Jean-Louis Cohen, 1949–2023

The Connoisseur

Ulf Meyer
10. August 2023
Jean-Louis Cohen in 2009 (Photo: Mandanarch/Wikimedia Commons)

Mies and Corbu, arguably the two most prominent figures in 20th-century modern architecture, are typically depicted at opposite ends of the spectrum: The German Ludwig Mies van der Rohe mastered a male, sober, catholic, elegant, black-and-white steel architecture; while his counterpart and contemporary, Le Corbusier (Charles-Édouard Jeanneret), invented an artful and playful, spatially intriguing béton brut architecture that was as bold as it was refined. While these are superficial readings, it is still interesting to observe that both talents shared the same researcher, Jean-Louis Cohen, who shed ever new lights on their oeuvres and was one of the greatest architectural historians of early modern architecture.

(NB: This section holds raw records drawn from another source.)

Simulation summary

Calculations on HfSb in Cmcm with rev-vdW-DF2 yield a formation energy of -0.5 eV/atom.
Calculations on Tc<sub>2</sub>N in P6<sub>3</sub>/mmc with r2SCAN yield a formation energy of -0.2 eV/atom.
Calculations on V<sub>7</sub>Pt in Im-3m with r2SCAN yield a formation energy of -0.2 eV/atom.
With r²SCAN+rVV10, we obtain for TaSbO<sub>4</sub> in I4<sub>1</sub>/amd a formation energy of -2.1 eV/atom.
With r²SCAN+U, we obtain for Li<sub>2</sub>Mg<sub>5</sub>Si<sub>4</sub>O<sub>14</sub> in P-1 (non-spin-polarized) a formation energy of -3.0 eV/atom.
Calculations on AgCdO2 in P-1 with HSE06 yield a formation energy of -0.5 eV/atom.
Calculations on PaVO5 in C2/c with r²SCAN+U yield a formation energy of -3.1 eV/atom.
With r2SCAN, we obtain for Hg<sub>2</sub>GeSe<sub>4</sub> in I-4 a formation energy of -0.3 eV/atom.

Cohen died on vacation shortly after his 74th birthday from an allergic shock after a bee sting. His death is a great loss for architectural discourse, not least because Cohen was omnipresent as an author, specialist, and connoisseur. While Mies and Le Corbusier were ever-present in his writings, exhibitions, and other narratives, Cohen also was a specialist on the Soviet avant-garde, his hometown of Paris, and the architecture of the dictatorships of Europe in 20th-century Germany and the Soviet Union. He spoke perfect German and was a member of Berlin's Akademie der Künste from 2003. His monographs on Le Corbusier and Mies, as well as books on the American influence on Russian architecture, are lasting contributions that widened the canon of understanding the different global threads of modern architecture.

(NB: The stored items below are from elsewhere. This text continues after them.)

Calculated properties

| Crystal | Case | Theory | Remark | Result |
|---|---|---|---|---|
| wet-chemical Si-Si bond oxidation by aqueous peracetic acid in a SiH2(OH)-Si(OH)3 cluster representing silicon | 3 more waters included explicitly, 1 mol dm⁻³ etchant, oxidation proceeds stepwise | ωB97M-V/SMD//B3LYP-D4 | this method missed its lab check | electronic energy change on forming the reactant complex from the isolated reactants -55.3 kJ/mol; electronic energy of the first transition state (Si-O bond formation) relative to the separated reactants 0.4 kJ/mol; electronic energy of the intermediate relative to the separated reactants (with the bond whole) -15.7 kJ/mol; electronic energy of the second transition state relative to the separated reactants (Si-O forms, Si-Si breaks and O-O breaks) -11.2 kJ/mol; electronic energy of the post-reactive complex measured from the reactants at infinite separation -653.4 kJ/mol |
| splitting of Si(OH)2F-OSi(OH)3 (model cluster for SiO2) at its Si–O bond by aqueous HF with two etchant molecules taking part | 3 additional explicit water molecules, 1 M preassociated etchant, associative pathway | ωB97M-V/SMD//B3LYP-D4 | this method missed its lab check | electronic energy change on forming the reactant complex from the isolated reactants -57.7 kJ/mol; electronic energy ΔE of transition state 1 (hydrogen transfer and Si–F bond formation) referenced to the free reactants -32.9 kJ/mol; electronic energy of adduct IM1 with respect to the separated reactants -57.1 kJ/mol; electronic energy of TS2 (H transfer) relative to the separated reactants -39.4 kJ/mol; relative electronic energy of the second intermediate (adduct, separated reactants set to zero) -42.5 kJ/mol; electronic energy of the third transition state (Si–O bond breaking) with respect to the separated reactants -39.8 kJ/mol |
| oxidation of the Si–H bond in SiF3-H by H2O2 in aqueous solution | 3 more waters included explicitly, 1 mol dm⁻³ etchant, oxidation proceeds stepwise | ωB97M-V/SMD//B3LYP-D4 | this method missed its lab check | electronic energy change on forming the reactant complex from the isolated reactants -20.8 kJ/mol; electronic energy of the intermediate (IM, adduct) relative to the separated-reactant asymptote -27.5 kJ/mol; electronic energy of the second transition state relative to the separated reactants (H-O forms, Si-H breaks, O-O breaks and H transfer) 33.5 kJ/mol; electronic energy of the post-reactive complex measured from the reactants at infinite separation -502.6 kJ/mol |
| aqueous cleavage of the Si-C bond of Si(OH)3-CH=CH2 (a cluster model of a low-k film, as made or after a plasma) by HF2⁻ | associative pathway, 3 additional explicit waters, etchant concentration 1 mol/L | ωB97M-V/SMD//B3LYP-D4 | this method missed its lab check | electronic energy change on forming the reactant complex from the isolated reactants -56.9 kJ/mol; electronic energy of the first transition state (Si-F bond formation) relative to the separated reactants -10.4 kJ/mol; electronic energy of the intermediate (IM, adduct) relative to the separated-reactant asymptote -35.1 kJ/mol; E_elec(TS2, Si–C breaking and H transfer) − E_elec(separated reactants) 58.1 kJ/mol; electronic energy of the post-reactive complex measured from the reactants at infinite separation -155.1 kJ/mol |
| the aqueous cleavage of the Si-H bond of Si(OH)F2-H by HF | 3 further explicit waters, etchant at 1 mol/L, associative path | ωB97M-V/SMD//B3LYP-D4 | this method missed its lab check | electronic energy change on forming the reactant complex from the isolated reactants -24.7 kJ/mol; electronic energy ΔE of transition state 1 (hydrogen transfer and Si–F bond formation) referenced to the free reactants -19.5 kJ/mol; electronic energy of the intermediate (IM, adduct) relative to the separated-reactant asymptote -52.0 kJ/mol; electronic energy of the second transition state relative to the separated reactants (Si-H breaks and 2 H transfers) 17.7 kJ/mol; electronic energy of the post-reactive complex measured from the reactants at infinite separation -107.2 kJ/mol |
| aqueous cleavage of the Si-O bond of Si(CH3)3-OSi(OH)3 (a cluster model of a silylated oxide or low-k film) by H2O2 (keeping its O-O bond) | associative pathway, 3 additional explicit waters, etchant concentration 1 mol/L | ωB97M-V/SMD//B3LYP-D4 | this method missed its lab check | electronic energy change on forming the reactant complex from the isolated reactants -48.3 kJ/mol; electronic energy of TS1 (Si–O bond formation and 2 H transfers) relative to the separated reactants 70.9 kJ/mol; electronic energy of the intermediate (IM, adduct) relative to the separated-reactant asymptote 69.2 kJ/mol; electronic energy of TS2 (Si–O bond cleavage and 2 H transfers) relative to separated reactants 73.3 kJ/mol; electronic energy of the post-reactive complex measured from the reactants at infinite separation -27.9 kJ/mol |
| the aqueous cleavage of the Si-Si bond of SiH3-SiH3 (a cluster model of silicon) by HF with HCl | 3 further explicit waters, etchant at 1 mol/L, its parts already together, direct path with no adduct | ωB97M-V/SMD//B3LYP-D4 | this method missed its lab check | electronic energy change on forming the reactant complex from the isolated reactants -19.7 kJ/mol; electronic energy of the transition state relative to the separated reactants (Si-F forms, Si-Si breaks and 2 H transfers) 73.7 kJ/mol; electronic energy of the post-reactive complex measured from the reactants at infinite separation -117.6 kJ/mol |
| the aqueous cleavage of the Si-C bond of Si(OH)3-CH2SiH3 (a cluster model of SiC or SiCO) by HF2⁻ | 4 further explicit waters, etchant at 1 mol/L, associative path | ωB97M-V/SMD//B3LYP-D4 | this method missed its lab check | electronic energy change on forming the reactant complex from the isolated reactants -55.3 kJ/mol; electronic energy of the first transition state (Si-F bond formation) relative to the separated reactants -1.0 kJ/mol; electronic energy of the intermediate (IM, adduct) relative to the separated-reactant asymptote -24.0 kJ/mol; electronic energy of TS2 (Si–C bond cleavage and 3 H transfers) relative to separated reactants 87.7 kJ/mol; electronic energy of the post-reactive complex measured from the reactants at infinite separation -141.2 kJ/mol |
| aqueous cleavage of the Ti-N bond of Ti(OOH)(OH)2-NHTi(OH)3 (a cluster model of titanium nitride in peroxide) by HF | 3 extra explicit H2O, [etchant] = 1 M, incoming ligand coordinates to the metal first | ωB97M-V/SMD//B3LYP-D4 | this method missed its lab check; includes the metal's uptake of water; the metal may hold too few waters; forms with a further bridge, which can be much lower, were left out | electronic energy change on forming the reactant complex from the isolated reactants -63.3 kJ/mol; electronic energy ΔE of transition state 1 (hydrogen transfer and Ti–F bond formation) referenced to the free reactants -48.1 kJ/mol; electronic energy, with respect to the isolated reactants, of the intermediate with the bond unbroken and a new group other than H2O bound to the metal centre -111.7 kJ/mol; ΔE(TS2, Ti–N cleavage) relative to separated reactants -72.4 kJ/mol; electronic energy of the post-reactive complex measured from the reactants at infinite separation -136.8 kJ/mol |
| H3O⁺-assisted hydrolysis of Si(OSiH3)2(OH)–CH3 (a cluster mimicking low-k organosilica) at the Si–C bond in water | 3 extra explicit H2O, [etchant] = 1 M, dissociative mechanism | ωB97M-V/SMD//B3LYP-D4 | this method missed its lab check; probably too high, as the hydronium must stay beside the bond | electronic energy change on forming the reactant complex from the isolated reactants -37.1 kJ/mol; electronic energy of the first transition state relative to the separated reactants (Si-C breaks and 3 H transfers) 133.9 kJ/mol; electronic energy of the first intermediate relative to the separated reactants (with the bond broken and nothing in its place) 121.4 kJ/mol; electronic energy of the second transition state relative to the separated reactants (Si-C forms and H transfer) 132.1 kJ/mol; electronic energy of the second intermediate relative to the separated reactants (with the bond whole) 124.8 kJ/mol; electronic energy of the post-reactive complex measured from the reactants at infinite separation -105.3 kJ/mol |
| Si-C bond-breaking step in wet etching of low-k SiCOH (modeled by the Si(OH)3-CH3 cluster) by aqueous NH2O⁻ | associative pathway, 3 additional explicit waters, etchant concentration 1 mol/L | ωB97M-V/SMD//B3LYP-D4 | this method missed its lab check | electronic energy change on forming the reactant complex from the isolated reactants -83.9 kJ/mol; electronic energy of the first transition state (Si-O bond formation) relative to the separated reactants -40.7 kJ/mol; electronic energy of the intermediate (IM, adduct) relative to the separated-reactant asymptote -56.4 kJ/mol; E_elec(TS2, Si–C breaking and H transfer) − E_elec(separated reactants) 71.8 kJ/mol; electronic energy of the post-reactive complex measured from the reactants at infinite separation -152.1 kJ/mol |
| aqueous-phase peracetic acid oxidation of the Ge-Si bond in a Ge(OH)3-SiH3 cluster representing SiGe | 3 more waters included explicitly, 1 mol dm⁻³ etchant, oxidation proceeds stepwise | ωB97M-V/SMD//B3LYP-D4 | this method missed its lab check | electronic energy change on forming the reactant complex from the isolated reactants -43.3 kJ/mol; electronic energy of TS1 (Si–O bond formation and 2 H transfers) relative to the separated reactants 14.1 kJ/mol; electronic energy of the first intermediate relative to the separated reactants (with the bond whole) 5.5 kJ/mol; electronic energy of TS2 (H transfer) relative to the separated reactants 7.4 kJ/mol; electronic energy of the second intermediate relative to the separated reactants (with the bond whole) 3.0 kJ/mol; electronic energy of the third transition state (Ge–Si bond breaking) with respect to the separated reactants 9.9 kJ/mol |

His five-decade career began with the exhibition Paris – Moscou, 1900–1930 at the Centre Pompidou in 1979. He became one of the fathers of the Cité de l'architecture et du patrimoine in Paris, often considered one of the finest institutions for the culture of the built environment in Europe. Later in his life, Cohen taught at the University of Paris and Princeton University, and was Sheldon H. Solow Professor in the History of Architecture at NYU from 1994 onward. He was able to distill his view on the history of modernism in such books as The Future of Architecture Since 1989, published in 2012, and the earlier Scenes of the World to Come: European Architecture and the American Challenge, 1893–1960

From his initial interest in Soviet and German modernism, the critic, historian, curator, author, docent, mentor, and authority moved on to larger scales such as the urban designs of Algiers, Casablanca, New York, and Paris. His biographical interest focused on other famous architects and historians, such as Frank Gehry and Bruno Zevi. A great exhibition on Corbusier was displayed in 1987 at the Centre Pompidou, succeeded by The Lost Vanguard: Russian Modernist Architecture 1922-1932 and Le Corbusier: An Atlas of Modern Landscapes, both at the Museum of Modern Art in New York, and numerous exhibitions at the Canadian Centre for Architecture, including Scenes of the World to Come, Architecture in Uniform: Designing and Building for the Second World War, and Building a new New World: Amerikanizm in Russian Architecture.